» **Problem to solve**
Filter these records by the string "give", copying each line that holds it.

» **Extracted records**

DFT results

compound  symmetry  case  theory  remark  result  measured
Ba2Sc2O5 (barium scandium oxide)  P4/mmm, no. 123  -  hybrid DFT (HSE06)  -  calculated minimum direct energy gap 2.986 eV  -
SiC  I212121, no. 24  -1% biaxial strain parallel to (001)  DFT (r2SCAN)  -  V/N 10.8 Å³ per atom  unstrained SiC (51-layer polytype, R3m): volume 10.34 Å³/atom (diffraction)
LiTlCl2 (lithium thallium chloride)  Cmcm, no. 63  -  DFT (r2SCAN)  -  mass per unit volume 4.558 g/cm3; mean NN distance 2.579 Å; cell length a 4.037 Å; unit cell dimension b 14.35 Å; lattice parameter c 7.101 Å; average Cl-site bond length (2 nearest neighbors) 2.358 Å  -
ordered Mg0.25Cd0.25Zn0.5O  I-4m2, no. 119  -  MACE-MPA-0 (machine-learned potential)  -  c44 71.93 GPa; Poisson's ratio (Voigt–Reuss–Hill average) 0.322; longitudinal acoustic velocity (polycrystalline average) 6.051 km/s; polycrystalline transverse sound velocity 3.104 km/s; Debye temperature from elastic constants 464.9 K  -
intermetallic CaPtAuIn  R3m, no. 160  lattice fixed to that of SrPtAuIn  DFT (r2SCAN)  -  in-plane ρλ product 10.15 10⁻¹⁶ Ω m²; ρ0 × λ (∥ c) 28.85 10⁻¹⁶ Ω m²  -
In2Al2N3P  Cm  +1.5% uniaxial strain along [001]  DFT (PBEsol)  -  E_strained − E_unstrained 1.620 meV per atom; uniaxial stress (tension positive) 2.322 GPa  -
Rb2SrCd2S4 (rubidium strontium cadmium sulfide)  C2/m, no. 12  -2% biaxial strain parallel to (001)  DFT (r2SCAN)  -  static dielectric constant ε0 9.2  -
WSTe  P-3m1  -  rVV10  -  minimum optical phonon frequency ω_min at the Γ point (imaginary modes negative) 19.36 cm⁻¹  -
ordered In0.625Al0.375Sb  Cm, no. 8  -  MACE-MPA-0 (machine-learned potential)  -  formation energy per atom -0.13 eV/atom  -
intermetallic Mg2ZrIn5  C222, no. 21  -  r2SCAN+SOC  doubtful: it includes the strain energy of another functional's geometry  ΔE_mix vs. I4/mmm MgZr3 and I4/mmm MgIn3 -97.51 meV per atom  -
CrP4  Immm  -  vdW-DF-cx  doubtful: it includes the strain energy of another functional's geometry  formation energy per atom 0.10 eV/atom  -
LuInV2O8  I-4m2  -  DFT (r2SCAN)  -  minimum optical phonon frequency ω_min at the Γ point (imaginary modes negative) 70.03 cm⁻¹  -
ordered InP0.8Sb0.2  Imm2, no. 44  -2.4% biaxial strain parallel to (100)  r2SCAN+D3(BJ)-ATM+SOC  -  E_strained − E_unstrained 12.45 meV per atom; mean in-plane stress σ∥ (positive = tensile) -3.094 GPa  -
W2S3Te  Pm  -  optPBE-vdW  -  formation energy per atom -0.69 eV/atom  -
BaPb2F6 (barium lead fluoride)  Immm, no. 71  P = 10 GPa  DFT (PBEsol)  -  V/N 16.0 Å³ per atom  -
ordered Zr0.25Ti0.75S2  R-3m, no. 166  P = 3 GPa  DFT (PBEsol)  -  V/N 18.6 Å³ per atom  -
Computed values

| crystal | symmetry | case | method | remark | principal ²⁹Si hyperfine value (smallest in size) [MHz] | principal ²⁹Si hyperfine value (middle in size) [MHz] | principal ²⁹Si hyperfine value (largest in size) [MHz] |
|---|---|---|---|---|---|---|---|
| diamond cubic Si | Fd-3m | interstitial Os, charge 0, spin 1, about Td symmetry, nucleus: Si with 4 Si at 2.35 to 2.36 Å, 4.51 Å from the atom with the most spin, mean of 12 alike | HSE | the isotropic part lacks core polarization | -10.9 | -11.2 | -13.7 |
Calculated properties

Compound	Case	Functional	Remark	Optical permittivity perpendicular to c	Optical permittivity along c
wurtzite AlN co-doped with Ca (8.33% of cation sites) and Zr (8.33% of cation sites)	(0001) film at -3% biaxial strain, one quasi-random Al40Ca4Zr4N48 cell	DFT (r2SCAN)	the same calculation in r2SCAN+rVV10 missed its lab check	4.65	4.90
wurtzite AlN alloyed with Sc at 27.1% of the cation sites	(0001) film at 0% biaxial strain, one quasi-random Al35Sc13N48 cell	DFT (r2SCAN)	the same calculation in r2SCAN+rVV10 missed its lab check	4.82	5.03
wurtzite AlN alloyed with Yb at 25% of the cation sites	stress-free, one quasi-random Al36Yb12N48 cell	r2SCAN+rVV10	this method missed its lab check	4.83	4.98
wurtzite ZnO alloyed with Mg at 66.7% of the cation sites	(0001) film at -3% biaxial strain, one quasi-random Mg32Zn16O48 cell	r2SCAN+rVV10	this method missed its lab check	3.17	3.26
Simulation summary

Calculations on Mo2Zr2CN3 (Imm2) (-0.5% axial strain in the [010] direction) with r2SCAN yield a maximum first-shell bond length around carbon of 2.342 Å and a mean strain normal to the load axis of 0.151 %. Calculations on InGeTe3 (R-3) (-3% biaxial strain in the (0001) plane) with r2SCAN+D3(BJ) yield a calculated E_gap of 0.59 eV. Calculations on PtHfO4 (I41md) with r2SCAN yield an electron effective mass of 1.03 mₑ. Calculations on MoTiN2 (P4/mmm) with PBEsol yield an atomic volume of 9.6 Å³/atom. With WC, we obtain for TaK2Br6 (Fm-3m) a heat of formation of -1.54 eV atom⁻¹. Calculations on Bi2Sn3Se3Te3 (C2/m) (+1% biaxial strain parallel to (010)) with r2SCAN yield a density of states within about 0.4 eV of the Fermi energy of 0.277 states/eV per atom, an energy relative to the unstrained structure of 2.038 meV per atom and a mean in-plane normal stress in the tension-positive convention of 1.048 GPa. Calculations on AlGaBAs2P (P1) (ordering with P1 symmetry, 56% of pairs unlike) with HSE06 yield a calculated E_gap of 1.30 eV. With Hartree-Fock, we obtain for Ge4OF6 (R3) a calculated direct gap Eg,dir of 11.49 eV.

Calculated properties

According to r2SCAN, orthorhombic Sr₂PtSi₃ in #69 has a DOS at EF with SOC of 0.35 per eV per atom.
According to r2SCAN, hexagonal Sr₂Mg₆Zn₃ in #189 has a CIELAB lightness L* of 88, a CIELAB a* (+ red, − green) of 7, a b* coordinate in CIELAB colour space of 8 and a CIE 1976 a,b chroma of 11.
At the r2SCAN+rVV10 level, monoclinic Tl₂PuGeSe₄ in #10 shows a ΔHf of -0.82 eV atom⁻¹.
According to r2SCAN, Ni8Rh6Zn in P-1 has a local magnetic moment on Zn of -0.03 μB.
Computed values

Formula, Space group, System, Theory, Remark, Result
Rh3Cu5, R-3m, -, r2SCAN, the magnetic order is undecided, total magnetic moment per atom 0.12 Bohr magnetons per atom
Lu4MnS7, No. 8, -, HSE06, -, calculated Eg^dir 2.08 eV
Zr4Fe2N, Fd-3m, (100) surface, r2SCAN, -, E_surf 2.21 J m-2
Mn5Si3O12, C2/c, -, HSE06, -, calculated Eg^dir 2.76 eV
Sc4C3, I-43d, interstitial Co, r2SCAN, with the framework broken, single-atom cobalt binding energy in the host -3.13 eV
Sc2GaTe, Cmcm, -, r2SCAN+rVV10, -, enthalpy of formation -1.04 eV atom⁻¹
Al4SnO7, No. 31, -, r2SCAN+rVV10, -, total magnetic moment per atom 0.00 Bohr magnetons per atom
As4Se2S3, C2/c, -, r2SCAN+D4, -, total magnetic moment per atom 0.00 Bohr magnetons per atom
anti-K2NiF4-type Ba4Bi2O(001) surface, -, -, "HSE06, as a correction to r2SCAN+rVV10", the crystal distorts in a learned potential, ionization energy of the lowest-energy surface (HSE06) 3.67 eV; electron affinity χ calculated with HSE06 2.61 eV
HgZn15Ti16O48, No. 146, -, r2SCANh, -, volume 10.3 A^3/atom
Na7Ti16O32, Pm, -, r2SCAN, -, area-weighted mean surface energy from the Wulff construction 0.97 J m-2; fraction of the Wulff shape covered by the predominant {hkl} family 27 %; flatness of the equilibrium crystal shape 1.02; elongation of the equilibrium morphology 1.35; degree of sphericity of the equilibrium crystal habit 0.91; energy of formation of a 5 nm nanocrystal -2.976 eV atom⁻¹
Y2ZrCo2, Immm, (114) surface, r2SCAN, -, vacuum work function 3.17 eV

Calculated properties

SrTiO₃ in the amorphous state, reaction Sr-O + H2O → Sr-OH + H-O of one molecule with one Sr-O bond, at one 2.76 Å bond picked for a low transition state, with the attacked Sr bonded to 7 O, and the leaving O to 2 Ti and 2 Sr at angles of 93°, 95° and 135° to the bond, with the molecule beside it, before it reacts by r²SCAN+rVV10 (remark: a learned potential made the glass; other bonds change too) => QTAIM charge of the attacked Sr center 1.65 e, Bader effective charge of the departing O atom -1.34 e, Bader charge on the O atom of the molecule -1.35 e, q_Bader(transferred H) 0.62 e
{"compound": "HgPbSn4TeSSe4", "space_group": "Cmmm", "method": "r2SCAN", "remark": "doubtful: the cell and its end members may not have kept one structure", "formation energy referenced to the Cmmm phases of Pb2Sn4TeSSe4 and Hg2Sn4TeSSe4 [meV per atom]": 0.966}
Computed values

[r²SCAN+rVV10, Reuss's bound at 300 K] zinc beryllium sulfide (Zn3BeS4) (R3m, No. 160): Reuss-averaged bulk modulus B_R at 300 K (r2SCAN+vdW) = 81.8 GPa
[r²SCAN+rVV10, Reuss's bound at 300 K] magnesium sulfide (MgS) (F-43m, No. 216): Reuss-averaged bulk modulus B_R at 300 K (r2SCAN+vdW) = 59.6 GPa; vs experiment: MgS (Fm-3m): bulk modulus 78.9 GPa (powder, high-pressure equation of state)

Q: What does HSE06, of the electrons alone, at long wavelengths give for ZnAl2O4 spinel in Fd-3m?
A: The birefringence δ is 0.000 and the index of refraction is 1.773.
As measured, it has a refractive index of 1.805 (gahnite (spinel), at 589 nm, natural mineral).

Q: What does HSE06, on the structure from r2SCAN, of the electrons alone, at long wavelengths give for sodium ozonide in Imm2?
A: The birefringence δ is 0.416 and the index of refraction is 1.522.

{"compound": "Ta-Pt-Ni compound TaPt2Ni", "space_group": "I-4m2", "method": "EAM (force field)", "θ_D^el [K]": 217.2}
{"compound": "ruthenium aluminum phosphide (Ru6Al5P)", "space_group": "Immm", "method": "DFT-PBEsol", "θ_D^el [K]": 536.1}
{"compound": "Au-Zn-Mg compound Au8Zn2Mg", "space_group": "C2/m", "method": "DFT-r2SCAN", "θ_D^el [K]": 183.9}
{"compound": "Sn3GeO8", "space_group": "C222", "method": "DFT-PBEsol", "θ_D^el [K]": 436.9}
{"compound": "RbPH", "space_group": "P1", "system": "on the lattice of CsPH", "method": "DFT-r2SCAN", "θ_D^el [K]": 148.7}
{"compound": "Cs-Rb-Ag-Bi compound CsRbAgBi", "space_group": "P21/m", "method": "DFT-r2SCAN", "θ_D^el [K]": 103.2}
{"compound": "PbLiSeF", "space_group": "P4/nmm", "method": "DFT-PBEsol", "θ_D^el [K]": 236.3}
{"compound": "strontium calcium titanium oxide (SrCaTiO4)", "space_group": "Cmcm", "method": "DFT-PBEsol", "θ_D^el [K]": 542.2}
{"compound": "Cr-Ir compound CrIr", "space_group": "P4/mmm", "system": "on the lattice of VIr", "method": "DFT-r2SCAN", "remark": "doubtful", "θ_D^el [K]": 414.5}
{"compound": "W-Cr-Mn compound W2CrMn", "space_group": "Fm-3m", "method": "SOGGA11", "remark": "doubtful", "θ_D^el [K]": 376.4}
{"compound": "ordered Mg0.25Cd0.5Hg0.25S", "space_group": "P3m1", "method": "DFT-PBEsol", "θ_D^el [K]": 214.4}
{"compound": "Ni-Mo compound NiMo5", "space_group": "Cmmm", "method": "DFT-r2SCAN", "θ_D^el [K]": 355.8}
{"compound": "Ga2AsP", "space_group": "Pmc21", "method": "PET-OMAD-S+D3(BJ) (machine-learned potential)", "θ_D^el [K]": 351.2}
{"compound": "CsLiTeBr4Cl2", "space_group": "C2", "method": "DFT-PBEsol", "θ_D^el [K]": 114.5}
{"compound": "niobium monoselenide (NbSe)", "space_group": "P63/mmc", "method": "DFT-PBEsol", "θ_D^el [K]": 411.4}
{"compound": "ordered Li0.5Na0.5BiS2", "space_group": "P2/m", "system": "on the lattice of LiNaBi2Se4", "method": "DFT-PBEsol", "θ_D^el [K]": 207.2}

» **The answer**
Q: What does HSE06, of the electrons alone, at long wavelengths give for ZnAl2O4 spinel in Fd-3m?
Q: What does HSE06, on the structure from r2SCAN, of the electrons alone, at long wavelengths give for sodium ozonide in Imm2?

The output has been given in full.